> **TASK REQUIREMENTS**:
Copy out the lines of the material that include the string "Ibam".

> **SUPPLIED ENTRIES**:
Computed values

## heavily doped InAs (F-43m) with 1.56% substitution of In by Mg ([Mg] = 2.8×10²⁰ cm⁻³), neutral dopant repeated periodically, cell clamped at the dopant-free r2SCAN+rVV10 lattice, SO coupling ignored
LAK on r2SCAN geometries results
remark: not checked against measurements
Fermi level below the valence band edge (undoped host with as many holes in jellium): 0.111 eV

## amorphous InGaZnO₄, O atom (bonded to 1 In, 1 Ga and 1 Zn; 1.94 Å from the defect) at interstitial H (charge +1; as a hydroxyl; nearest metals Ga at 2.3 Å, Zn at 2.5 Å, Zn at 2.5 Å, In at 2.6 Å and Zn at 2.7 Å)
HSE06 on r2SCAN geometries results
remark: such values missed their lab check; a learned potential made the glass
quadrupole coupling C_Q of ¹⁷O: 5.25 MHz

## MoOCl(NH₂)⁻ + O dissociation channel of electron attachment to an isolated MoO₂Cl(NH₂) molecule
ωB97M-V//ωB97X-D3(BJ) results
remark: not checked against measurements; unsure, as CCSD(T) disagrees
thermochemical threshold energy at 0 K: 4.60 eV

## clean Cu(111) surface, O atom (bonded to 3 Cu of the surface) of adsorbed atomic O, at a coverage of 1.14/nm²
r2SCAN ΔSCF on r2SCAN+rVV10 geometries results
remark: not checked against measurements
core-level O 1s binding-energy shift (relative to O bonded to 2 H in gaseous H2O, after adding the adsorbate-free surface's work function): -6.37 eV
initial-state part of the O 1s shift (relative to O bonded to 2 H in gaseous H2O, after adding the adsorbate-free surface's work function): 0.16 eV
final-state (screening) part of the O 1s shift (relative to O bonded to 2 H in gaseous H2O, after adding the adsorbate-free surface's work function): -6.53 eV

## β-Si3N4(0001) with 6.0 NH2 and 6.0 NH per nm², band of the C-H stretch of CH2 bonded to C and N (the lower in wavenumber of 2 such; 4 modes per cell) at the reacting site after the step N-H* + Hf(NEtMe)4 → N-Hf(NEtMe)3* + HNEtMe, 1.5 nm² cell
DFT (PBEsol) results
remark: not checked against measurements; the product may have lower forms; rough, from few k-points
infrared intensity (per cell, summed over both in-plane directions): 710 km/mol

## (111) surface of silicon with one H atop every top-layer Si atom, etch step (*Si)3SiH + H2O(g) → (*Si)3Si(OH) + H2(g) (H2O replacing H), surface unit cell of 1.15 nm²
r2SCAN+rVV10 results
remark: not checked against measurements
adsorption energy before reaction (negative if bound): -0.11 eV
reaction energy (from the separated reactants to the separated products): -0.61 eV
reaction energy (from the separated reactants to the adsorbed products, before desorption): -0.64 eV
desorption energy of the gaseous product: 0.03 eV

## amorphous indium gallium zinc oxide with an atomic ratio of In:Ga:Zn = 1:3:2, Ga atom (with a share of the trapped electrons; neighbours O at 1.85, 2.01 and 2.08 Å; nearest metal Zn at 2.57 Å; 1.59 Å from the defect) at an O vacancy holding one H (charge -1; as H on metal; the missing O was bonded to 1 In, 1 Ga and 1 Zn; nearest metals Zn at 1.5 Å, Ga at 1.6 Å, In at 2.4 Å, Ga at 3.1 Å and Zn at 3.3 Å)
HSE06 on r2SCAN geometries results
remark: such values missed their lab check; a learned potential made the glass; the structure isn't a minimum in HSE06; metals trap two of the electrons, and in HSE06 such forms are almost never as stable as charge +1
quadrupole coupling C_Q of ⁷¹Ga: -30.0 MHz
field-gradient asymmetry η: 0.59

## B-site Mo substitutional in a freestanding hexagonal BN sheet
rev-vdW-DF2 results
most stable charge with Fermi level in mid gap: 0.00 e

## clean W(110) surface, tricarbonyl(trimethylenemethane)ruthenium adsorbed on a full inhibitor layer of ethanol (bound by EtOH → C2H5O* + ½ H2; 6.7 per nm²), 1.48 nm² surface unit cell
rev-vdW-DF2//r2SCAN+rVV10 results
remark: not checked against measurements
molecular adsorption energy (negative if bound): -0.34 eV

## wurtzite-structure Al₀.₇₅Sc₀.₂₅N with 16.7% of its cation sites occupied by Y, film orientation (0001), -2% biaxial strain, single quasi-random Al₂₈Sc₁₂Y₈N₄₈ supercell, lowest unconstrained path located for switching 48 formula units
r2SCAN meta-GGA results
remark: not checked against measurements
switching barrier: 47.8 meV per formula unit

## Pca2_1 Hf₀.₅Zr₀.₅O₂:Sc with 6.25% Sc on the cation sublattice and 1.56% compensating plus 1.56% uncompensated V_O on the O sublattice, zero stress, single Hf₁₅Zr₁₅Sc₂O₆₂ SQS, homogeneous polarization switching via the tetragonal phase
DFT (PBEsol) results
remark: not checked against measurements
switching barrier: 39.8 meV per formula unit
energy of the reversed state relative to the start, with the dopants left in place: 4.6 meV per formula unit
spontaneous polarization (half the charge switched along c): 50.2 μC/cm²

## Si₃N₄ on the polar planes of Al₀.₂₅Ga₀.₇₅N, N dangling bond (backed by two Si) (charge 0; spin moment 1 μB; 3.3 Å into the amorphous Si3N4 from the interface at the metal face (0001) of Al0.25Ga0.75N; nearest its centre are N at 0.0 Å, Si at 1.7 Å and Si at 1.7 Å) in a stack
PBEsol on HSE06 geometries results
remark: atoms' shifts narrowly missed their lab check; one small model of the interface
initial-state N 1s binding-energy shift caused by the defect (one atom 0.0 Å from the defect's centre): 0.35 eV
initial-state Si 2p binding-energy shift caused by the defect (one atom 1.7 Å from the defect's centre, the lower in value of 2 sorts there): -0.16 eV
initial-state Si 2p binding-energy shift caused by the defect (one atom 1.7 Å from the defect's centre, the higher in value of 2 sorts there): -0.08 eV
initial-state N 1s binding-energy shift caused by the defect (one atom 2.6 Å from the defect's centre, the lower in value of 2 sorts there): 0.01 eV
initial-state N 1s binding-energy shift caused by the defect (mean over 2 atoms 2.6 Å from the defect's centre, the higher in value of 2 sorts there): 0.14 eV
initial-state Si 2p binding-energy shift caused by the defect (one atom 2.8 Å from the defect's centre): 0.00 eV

--

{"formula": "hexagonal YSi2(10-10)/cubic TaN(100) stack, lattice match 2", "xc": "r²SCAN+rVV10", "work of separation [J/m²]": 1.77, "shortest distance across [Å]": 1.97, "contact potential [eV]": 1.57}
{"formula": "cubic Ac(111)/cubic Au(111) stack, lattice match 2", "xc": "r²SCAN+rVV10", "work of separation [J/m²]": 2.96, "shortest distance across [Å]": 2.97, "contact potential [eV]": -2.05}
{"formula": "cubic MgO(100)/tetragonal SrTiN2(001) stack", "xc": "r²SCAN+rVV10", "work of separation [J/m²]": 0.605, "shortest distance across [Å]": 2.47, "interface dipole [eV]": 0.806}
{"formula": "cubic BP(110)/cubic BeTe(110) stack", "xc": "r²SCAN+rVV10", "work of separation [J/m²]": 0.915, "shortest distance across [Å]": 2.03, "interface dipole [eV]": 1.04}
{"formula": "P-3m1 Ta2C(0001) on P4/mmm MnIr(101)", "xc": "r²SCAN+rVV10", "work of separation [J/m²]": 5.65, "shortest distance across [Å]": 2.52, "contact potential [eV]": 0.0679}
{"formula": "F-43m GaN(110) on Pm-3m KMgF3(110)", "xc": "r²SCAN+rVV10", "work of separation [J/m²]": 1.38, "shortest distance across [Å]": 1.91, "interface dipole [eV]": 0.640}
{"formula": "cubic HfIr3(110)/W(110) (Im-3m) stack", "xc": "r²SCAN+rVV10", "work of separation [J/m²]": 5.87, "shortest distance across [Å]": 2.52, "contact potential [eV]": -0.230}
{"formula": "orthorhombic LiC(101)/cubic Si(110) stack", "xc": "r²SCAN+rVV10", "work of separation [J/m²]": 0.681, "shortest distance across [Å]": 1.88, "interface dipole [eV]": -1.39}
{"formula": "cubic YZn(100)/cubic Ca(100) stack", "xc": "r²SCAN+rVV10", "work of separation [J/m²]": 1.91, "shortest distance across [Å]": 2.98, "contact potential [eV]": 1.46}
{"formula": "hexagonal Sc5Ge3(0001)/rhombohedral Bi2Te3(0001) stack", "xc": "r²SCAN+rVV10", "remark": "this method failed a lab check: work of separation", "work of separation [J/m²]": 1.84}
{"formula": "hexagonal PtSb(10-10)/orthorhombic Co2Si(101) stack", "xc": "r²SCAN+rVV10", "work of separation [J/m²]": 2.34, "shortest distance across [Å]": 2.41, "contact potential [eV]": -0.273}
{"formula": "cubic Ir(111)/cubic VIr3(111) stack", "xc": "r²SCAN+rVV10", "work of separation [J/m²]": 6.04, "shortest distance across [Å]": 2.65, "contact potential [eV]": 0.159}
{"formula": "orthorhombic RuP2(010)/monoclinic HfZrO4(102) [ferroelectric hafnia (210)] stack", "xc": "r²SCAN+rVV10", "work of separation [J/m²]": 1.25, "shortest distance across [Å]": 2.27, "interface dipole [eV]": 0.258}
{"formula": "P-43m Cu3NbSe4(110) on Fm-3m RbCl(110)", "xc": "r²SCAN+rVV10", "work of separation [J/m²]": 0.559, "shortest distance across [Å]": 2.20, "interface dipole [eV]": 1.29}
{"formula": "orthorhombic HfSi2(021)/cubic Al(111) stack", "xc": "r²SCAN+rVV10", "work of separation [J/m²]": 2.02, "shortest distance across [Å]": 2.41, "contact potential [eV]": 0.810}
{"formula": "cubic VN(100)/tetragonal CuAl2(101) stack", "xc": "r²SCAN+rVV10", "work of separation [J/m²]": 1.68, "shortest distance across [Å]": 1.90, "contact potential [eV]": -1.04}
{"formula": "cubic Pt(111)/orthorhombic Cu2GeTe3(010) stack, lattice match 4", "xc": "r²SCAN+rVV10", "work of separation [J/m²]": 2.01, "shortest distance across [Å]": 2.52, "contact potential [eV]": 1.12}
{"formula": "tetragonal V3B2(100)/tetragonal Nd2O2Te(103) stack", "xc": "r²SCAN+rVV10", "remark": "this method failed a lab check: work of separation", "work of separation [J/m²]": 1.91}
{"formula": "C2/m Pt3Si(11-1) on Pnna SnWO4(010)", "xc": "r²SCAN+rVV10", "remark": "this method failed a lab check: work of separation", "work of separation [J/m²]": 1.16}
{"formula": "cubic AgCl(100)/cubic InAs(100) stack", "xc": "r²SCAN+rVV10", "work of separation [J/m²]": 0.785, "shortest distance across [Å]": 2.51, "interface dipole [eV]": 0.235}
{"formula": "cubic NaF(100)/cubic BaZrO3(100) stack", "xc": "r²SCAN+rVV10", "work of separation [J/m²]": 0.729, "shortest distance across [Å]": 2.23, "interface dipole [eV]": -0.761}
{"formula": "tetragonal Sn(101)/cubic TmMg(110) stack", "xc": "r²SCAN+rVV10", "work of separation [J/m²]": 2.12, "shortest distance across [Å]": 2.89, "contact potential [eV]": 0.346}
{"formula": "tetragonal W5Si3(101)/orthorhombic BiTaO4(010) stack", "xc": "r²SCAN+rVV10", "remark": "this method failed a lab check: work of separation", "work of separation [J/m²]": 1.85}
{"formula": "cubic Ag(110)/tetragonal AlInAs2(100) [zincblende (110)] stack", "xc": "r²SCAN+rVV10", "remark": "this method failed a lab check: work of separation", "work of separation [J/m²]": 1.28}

==

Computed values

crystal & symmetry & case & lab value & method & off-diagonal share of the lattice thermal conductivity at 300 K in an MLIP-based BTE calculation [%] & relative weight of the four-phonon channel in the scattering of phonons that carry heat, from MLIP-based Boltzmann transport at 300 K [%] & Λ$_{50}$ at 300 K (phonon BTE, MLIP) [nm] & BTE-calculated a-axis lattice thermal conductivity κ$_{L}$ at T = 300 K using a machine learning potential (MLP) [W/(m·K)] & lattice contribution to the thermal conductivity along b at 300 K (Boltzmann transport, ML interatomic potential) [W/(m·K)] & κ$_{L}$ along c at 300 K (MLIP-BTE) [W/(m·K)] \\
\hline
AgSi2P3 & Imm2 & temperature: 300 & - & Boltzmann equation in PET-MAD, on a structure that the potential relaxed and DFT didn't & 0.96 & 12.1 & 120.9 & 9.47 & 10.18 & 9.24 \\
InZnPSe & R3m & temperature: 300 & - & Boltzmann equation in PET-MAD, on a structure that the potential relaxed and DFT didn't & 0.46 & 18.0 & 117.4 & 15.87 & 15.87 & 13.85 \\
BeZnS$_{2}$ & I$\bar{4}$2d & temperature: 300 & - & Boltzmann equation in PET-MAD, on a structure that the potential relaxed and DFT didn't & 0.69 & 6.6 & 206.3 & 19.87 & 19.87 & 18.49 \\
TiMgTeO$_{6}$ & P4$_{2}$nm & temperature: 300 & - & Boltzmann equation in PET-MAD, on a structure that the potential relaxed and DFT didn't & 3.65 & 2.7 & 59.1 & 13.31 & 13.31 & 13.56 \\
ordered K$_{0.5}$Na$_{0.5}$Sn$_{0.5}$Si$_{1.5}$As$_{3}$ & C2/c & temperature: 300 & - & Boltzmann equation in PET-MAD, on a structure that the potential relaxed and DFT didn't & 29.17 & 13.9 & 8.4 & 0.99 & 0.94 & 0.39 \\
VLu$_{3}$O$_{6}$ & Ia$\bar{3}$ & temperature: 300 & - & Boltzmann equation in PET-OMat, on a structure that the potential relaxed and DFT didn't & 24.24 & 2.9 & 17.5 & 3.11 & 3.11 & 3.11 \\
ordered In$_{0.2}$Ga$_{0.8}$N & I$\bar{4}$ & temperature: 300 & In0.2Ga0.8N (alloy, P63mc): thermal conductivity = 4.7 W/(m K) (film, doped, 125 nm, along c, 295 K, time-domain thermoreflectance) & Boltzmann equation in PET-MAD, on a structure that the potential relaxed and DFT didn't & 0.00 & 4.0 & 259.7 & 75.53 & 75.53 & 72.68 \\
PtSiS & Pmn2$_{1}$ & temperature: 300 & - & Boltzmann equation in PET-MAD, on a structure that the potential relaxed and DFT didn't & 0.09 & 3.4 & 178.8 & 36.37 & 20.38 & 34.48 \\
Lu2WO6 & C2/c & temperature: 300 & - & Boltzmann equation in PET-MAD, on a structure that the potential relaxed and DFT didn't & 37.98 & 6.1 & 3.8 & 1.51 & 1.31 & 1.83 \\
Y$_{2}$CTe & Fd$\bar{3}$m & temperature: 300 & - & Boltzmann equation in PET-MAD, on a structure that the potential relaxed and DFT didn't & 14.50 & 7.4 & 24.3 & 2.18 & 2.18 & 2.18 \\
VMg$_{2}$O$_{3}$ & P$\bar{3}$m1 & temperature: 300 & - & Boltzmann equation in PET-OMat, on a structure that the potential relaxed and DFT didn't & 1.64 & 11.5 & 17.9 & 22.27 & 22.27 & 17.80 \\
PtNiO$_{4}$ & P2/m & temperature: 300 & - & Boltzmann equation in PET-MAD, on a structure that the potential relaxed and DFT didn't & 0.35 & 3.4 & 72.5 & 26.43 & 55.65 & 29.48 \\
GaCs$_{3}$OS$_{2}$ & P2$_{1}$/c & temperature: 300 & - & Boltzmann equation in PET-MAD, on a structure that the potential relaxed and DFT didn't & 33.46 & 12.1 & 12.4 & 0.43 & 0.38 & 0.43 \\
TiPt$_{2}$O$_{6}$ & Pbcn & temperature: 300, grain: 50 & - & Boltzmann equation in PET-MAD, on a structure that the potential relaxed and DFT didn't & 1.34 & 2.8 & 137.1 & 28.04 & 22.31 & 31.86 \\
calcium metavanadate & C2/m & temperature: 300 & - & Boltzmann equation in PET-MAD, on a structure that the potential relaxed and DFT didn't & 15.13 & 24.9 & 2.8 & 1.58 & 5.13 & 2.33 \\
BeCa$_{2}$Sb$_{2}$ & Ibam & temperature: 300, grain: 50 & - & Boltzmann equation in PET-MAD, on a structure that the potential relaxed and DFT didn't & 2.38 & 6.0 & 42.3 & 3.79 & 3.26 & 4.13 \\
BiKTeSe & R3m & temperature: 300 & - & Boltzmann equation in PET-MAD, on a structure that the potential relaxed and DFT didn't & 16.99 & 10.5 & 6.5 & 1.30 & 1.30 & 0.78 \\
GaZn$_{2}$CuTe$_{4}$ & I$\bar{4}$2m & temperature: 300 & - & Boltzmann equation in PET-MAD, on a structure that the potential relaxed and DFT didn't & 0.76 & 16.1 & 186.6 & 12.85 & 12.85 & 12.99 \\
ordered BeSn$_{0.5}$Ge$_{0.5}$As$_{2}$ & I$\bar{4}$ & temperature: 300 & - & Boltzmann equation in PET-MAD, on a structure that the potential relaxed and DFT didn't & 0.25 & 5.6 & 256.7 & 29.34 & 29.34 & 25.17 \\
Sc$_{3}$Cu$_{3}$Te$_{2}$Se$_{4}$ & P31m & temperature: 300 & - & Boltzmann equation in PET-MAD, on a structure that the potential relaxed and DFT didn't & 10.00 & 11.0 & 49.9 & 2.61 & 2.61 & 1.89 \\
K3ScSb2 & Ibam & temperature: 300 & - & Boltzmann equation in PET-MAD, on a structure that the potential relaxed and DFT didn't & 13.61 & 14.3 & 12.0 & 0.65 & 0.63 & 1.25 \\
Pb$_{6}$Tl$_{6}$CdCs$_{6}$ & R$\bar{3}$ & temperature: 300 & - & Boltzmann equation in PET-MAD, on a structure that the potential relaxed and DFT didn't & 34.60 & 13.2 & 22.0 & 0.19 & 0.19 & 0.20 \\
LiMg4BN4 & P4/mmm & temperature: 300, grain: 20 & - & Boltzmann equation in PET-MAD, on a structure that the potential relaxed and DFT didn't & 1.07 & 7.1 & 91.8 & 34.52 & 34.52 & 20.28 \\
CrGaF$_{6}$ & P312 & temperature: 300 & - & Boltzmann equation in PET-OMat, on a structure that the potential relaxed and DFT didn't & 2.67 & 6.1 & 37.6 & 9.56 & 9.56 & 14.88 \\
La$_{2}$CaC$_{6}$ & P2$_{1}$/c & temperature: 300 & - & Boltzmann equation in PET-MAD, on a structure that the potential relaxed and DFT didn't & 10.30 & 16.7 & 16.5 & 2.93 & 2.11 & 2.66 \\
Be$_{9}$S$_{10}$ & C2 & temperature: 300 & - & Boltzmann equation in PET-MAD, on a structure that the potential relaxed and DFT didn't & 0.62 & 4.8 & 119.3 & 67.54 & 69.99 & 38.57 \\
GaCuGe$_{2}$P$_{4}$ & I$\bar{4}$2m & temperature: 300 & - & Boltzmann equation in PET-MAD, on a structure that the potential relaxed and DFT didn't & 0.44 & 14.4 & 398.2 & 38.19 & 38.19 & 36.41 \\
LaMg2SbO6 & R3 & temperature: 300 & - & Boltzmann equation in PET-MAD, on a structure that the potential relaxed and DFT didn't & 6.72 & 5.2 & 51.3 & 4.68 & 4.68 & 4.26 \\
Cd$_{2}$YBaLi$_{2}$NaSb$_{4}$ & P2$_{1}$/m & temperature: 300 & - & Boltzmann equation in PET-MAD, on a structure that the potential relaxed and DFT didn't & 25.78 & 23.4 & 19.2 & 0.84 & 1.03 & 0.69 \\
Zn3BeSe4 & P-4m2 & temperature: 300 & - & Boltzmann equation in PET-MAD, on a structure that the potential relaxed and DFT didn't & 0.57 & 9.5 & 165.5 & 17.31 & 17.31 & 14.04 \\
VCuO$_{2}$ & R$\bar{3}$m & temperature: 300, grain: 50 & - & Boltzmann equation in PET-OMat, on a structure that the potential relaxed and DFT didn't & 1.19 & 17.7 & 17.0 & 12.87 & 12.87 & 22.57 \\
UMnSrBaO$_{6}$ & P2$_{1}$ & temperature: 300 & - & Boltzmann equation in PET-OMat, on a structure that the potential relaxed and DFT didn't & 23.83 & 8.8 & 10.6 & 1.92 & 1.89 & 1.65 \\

> **WRITTEN ANSWER**:
BeCa$_{2}$Sb$_{2}$ & Ibam & temperature: 300, grain: 50 & - & Boltzmann equation in PET-MAD, on a structure that the potential relaxed and DFT didn't & 2.38 & 6.0 & 42.3 & 3.79 & 3.26 & 4.13 \\
K3ScSb2 & Ibam & temperature: 300 & - & Boltzmann equation in PET-MAD, on a structure that the potential relaxed and DFT didn't & 13.61 & 14.3 & 12.0 & 0.65 & 0.63 & 1.25 \\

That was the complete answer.